Laboratory experiments were carried out to investigate the properties of a collapsing turbulent patch generated within a linearly stratified fluid by a sustained energy source and its long-time evolution in the presence of lateral boundaries. An oscillating grid spanning the width of the experimental tank was used as the turbulence source. Initially, the patch grows rapidly, as in an unstratified fluid, until the buoyancy forces arrest its vertical growth. Thereafter, the patch collapses to form horizontally propagating intrusions at its equilibrium density level. The fluid lost from the patch into the intrusion is replenished by return currents generated at the top and bottom edges of the patch. The nose of the intrusion propagates with a constant average speed (‘initial spreading regime’) determined mainly by the horizontal pressure gradient forces and the resistance induced by upstream propagating, low-frequency, columnar internal waves.
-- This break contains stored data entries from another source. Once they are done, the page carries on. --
Computed values

MoWSe4 (space group P-3m1), neutral Se-on-W antisite, 36-atom cell
functional: vdW-DF
remark: doubtful
net magnetic moment of the simulation cell (spin only): 0.403 Bohr magnetons
maximum local spin moment: 0.126 Bohr magnetons

TiSi (space group Cmmm), (100) surface plane, 5.4 Å film
functional: GGA-PBEsol
electron work function: 3.97 eV

ordered HgSe0.5Te0.5 (space group Pmc21), (010) surface plane, 7.7 Å film
functional: GGA-PBEsol
calculated energy band gap: 0.40 eV

ordered Sn0.25Ge0.125Si0.625 (space group Cm)
functional: PET-OMAD-S (machine-learned potential)
B_0: 68 GPa

ordered Zr0.5Ti0.5N (space group R-3m), (10-10) surface plane, 5.3 Å film
functional: LDA
average nearest-neighbour interatomic distance: 1.973 Å
distance between the top and bottom atomic planes of the slab: 4.176 Å
minimum nearest-neighbour distance: 1.898 Å

Ti2IrNiGe2 (space group Pmn21)
functional: GGA-PBE
B_0: 171 GPa

TlAgAl2F8 (space group I4/mmm)
functional: SevenNet-l3i5 (machine-learned potential)
remark: doubtful: the cell and its end members may not have kept one structure
energy of mixing ΔE_mix (reference states: TlAlF4 and AgAlF4, both in space group P4/mmm): 1.239 meV atom⁻¹

WC-type TaC, Mo at the Ta position, 1 in 18
functional: vdW-DF
density of states within about 0.4 eV of the Fermi energy: 0.687 states/eV per atom

W2MoS6 (space group P1), Nb at the Mo position, 1 in 4
functional: MACE-MPA-0+D3(BJ) (machine-learned potential)
energy of substitution: -0.35 eV

LaCr2BO6 (space group R32), neutral Cr-on-La antisite, 40-atom cell
functional: MS2
net magnetic moment of the simulation cell (spin only): 2.999 Bohr magnetons
maximum local spin moment: 2.694 Bohr magnetons

SnSi4C5 (space group Cm), neutral C vacancy (site 3 of 5), 30-atom cell, from the pure elements
functional: r²SCAN
remark: doubtful: it includes the strain energy of another functional's geometry
defect formation enthalpy ΔH_f: 5.09 eV

ordered PtSSe0.75Te0.25 (space group P1)
functional: rev-vdW-DF2
density of states within about 0.4 eV of the Fermi energy: 0.221 states/eV per atom

NiAs-type PtSn (space group P63/mmc), (11-20) surface, 8.2 Å film
functional: GGA-PBEsol
average nearest-neighbour interatomic distance: 2.673 Å
distance between the top and bottom atomic planes of the slab: 6.312 Å
minimum nearest-neighbour distance: 2.644 Å

Fe4Co (space group C2/m), (100) surface, 5.7 Å film
functional: GGA-PBEsol
remark: doubtful
density of states within about 0.2 eV of the Fermi energy: 0.872 states/eV per atom

NiFe, (001) film, about 9 Å thick ({110} on the underlying cubic axes), with Mn for the outermost Fe
functional: r²SCAN
electron work function: 3.91 eV

ordered Zr0.5Ti0.5Ge (space group Amm2), (010) surface plane, 3.9 Å film
functional: PET-OMAD-S (machine-learned potential)
specific surface energy: 1.75 J/m2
Computed values

| crystal | symmetry | system | functional | remark | result |
|---|---|---|---|---|---|
| AlBN2 | P3m1 | - | PET-OMat-S (machine-learned potential) | - | formation energy -0.98 eV per atom |
| ordered Ga0.75Al0.25Se0.75S0.25 | P3m1 | (0001) in-plane biaxial strain of -0.75% | r2SCAN+D3(BJ) | - | energy relative to the unstrained cell 1.214 meV/atom; mean in-plane stress, positive in tension -1.003 GPa |
| GeBi2S2Te2 | Pmm2 | at 1 GPa | r2SCAN+SOC | - | volume 30.1 Å³ per atom |
| CdMgSSe2Zn | P1 | 56% unlike-species pairs, P1 ordering | HSE | - | formation energy -1.02 eV per atom |
| Hf2TiS5Se | P3m1 | on the lattice of Hf2SnS5Se | r2SCAN+D3(BJ) | - | mean distance to the nearest neighbour 2.532 Å; mean distance from the Ti site to its 6 nearest neighbours 2.480 Å |
| Al2AsGa3NP3 | C222_1 | - | GFN1-xTB (tight binding) | - | volume 19.9 Å³ per atom |
| SrAsH | R3m | +1.5% biaxial strain in the (0001) plane | r2SCAN+rVV10 | - | hole mass (harmonic mean over directions) 0.285 m_e; median energy of the optical transitions 4.535 eV; energy relative to the unstrained cell 2.202 meV/atom; mean in-plane stress, positive in tension 1.098 GPa |
| UIr3B2 | P6/mmm | +1.5% uniaxial strain along [0001] | LDA | - | lowest optical phonon at the zone centre (negative if imaginary) 69.59 cm⁻¹ |
| UNBr | P4/nmm | - | rVV10 | - | bulk modulus 45 GPa |
| ordered Ta0.5Nb0.5N | Pmma | - | HSE | - | formation energy -1.24 eV per atom |
| Sn3Pb3S2Te4 | Pm | +1% uniaxial strain along [100] | r²SCAN | - | volume 31.6 Å³ per atom |
| Ag2S3Si | Cc | - | GGA-PBEsol | doubtful | hole mass (harmonic mean over directions) 0.768 m_e |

First-principles data

With DFT (PBE), we obtain for hexagonal Sn6Ni6Dy (P6/mmm, No. 191) an E_form of -0.29 eV atom⁻¹.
According to HSE06, ZnMg2CdSeTe3 (Amm2) has an E_form of -0.85 eV per atom.

At the HLE16 level, TlY2CsS4 (P-6m2) shows a directional harmonic mean hole mass ⟨1/mh*⟩⁻¹ of 1.192 m0.

According to r2SCAN, alpha-Ti has a cell volume per atom of 17.3 Å³/atom. As measured, it has a volume of 17.64 Å³/atom (diffraction).

At the PET-OMat-S (machine-learned potential) level, Au3Sn6BiSb2 (C2/m) (-0.75% uniaxial strain along [001]) shows an E(ε) − E(0) of 0.296 meV atom⁻¹ and an axial stress under uniaxial loading (tensile positive) of -0.453 GPa.

At the PBEsol level, AlCdAuS3 (Cm) shows a lowest zone-centre optic mode frequency (negative when imaginary) of -35.87 cm^-1.

At the LDA level, PtCaBN (P4/nmm) (cell parameters taken from CaNiBN) shows an average DOS within approximately ±0.2 eV of the Fermi level of 0.107 states/eV per atom.

At the GW (G₀W₀@PBE) level, HgCs2Se2 (I4/mmm) shows a computed Eg (direct) of 3.500 eV. Measurements on HgCs2Se2 (Pbam) find an optical gap of 3.0 eV (at an unstated temperature, by diffuse reflectance, on a powder).

At the RPA@r2SCAN level, h-MgO (P63/mmc) shows an E_form of -3.00 eV per atom. In experiments on MgO (Fm-3m), the formation enthalpy is -601.6 kJ/mol.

{"formula": "CuMg2GaS4", "sg": "I-42m, tetragonal", "xc": "r2SCAN+rVV10", "magnetic moment per atom [μB per atom]": 0.00}
{"formula": "Lu7Bi8AlO32", "sg": "C2, monoclinic", "xc": "B3LYP", "magnetic moment per atom [μB per atom]": 0.00}
{"formula": "RhPtBeZn", "sg": "F-43m, cubic", "xc": "r²SCAN", "magnetic moment per atom [μB per atom]": 0.00}
{"formula": "Mg7MnSc16O32", "sg": "P-43m, cubic", "xc": "r2SCAN0", "remark": "the magnetic order is undecided", "magnetic moment per atom [μB per atom]": 0.09}
{"formula": "Rb2SrBr4", "sg": "Cmce, orthorhombic", "xc": "r²SCAN", "magnetic moment per atom [μB per atom]": 0.00}
{"formula": "tennantite (Cu12As4S13)", "xc": "r2SCAN+rVV10", "remark": "the magnetic order is undecided", "magnetic moment per atom [μB per atom]": 0.06}
{"formula": "Ca2Ni3O8", "sg": "C2/m", "xc": "r2SCAN+U+rVV10", "magnetic moment per atom [μB per atom]": 0.00}
{"formula": "NiGeTeO6", "sg": "P42nm, tetragonal", "xc": "r2SCAN+U+rVV10", "magnetic moment per atom [μB per atom]": 0.00}
{"formula": "manganese disilicide", "sg": "P4/mmm, tetragonal", "xc": "r²SCAN", "magnetic moment per atom [μB per atom]": 0.00}
{"formula": "K3Pt6AuB2", "sg": "R-3m, rhombohedral", "xc": "r²SCAN", "magnetic moment per atom [μB per atom]": 0.00}
{"formula": "CaMn4Si2", "sg": "P42/mnm, tetragonal", "xc": "r²SCAN", "magnetic moment per atom [μB per atom]": 0.00}
{"formula": "Ce2NiGe3", "sg": "P6/mmm", "xc": "r²SCAN", "remark": "the magnetic order is undecided", "magnetic moment per atom [μB per atom]": 0.34}
{"formula": "SrPd2In", "sg": "P63/mmc, hexagonal", "xc": "r2SCAN+rVV10", "magnetic moment per atom [μB per atom]": 0.00}
{"formula": "Cu24Al7Pb", "sg": "Imm2, orthorhombic", "xc": "r²SCAN", "magnetic moment per atom [μB per atom]": 0.00}
{"formula": "Cu16Cd7CoO32", "sg": "C2, monoclinic", "xc": "r2SCAN+U", "remark": "the magnetic order is undecided", "magnetic moment per atom [μB per atom]": 0.05}
{"formula": "Ca4Al2Si2O11", "sg": "C2, monoclinic", "xc": "PBE0", "magnetic moment per atom [μB per atom]": 0.00}
{"formula": "PdTl", "sg": "P63/mmc, hexagonal", "xc": "r²SCAN", "magnetic moment per atom [μB per atom]": 0.00}
{"formula": "DyMgIn", "sg": "P-62m", "xc": "r²SCAN", "remark": "4f moments left out", "magnetic moment per atom [μB per atom]": 0.00}
{"formula": "CuC6N5H4", "sg": "P-1, triclinic", "xc": "r2SCAN+rVV10", "magnetic moment per atom [μB per atom]": 0.00}
{"formula": "Hf3Mn2Ga6", "sg": "Pmmn", "xc": "r²SCAN", "magnetic moment per atom [μB per atom]": 0.00}
{"formula": "Ag2MgSiS4", "sg": "I-42m", "xc": "r2SCAN+rVV10", "magnetic moment per atom [μB per atom]": 0.00}
{"formula": "Mn6FeZnN2", "sg": "P4/mmm, tetragonal", "xc": "r²SCAN", "remark": "the magnetic order is undecided", "magnetic moment per atom [μB per atom]": 1.67}
{"formula": "CuCrTeO6", "sg": "Pnn2, orthorhombic", "xc": "r2SCAN+U", "magnetic moment per atom [μB per atom]": 0.11}
{"formula": "CsHg2", "sg": "Imma, orthorhombic", "xc": "r2SCAN+rVV10", "magnetic moment per atom [μB per atom]": 0.00}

Although the intrusion propagation speed is independent of viscous effects, they cause the development of a slug of fluid pushed ahead of the intrusion. When this slug reaches the endwall, strong upstream blocking occurs, causing the intrusion to decelerate (‘blocked regime’); the intrusion nose, however, eventually reaches the endwall. The thickness of the patch is found to be approximately constant during the initial spreading regime and slowly growing in the blocked regime. At large times (t) both the patch and the ‘fully blocked’ intrusion begin to grow vertically with a power law of the form t1/5. A simple mixing model is advanced to explain this observation. Various turbulent and internal-wave parameters pertinent to collapsing patches were also measured, and their properties were compared with those of non-collapsing patches.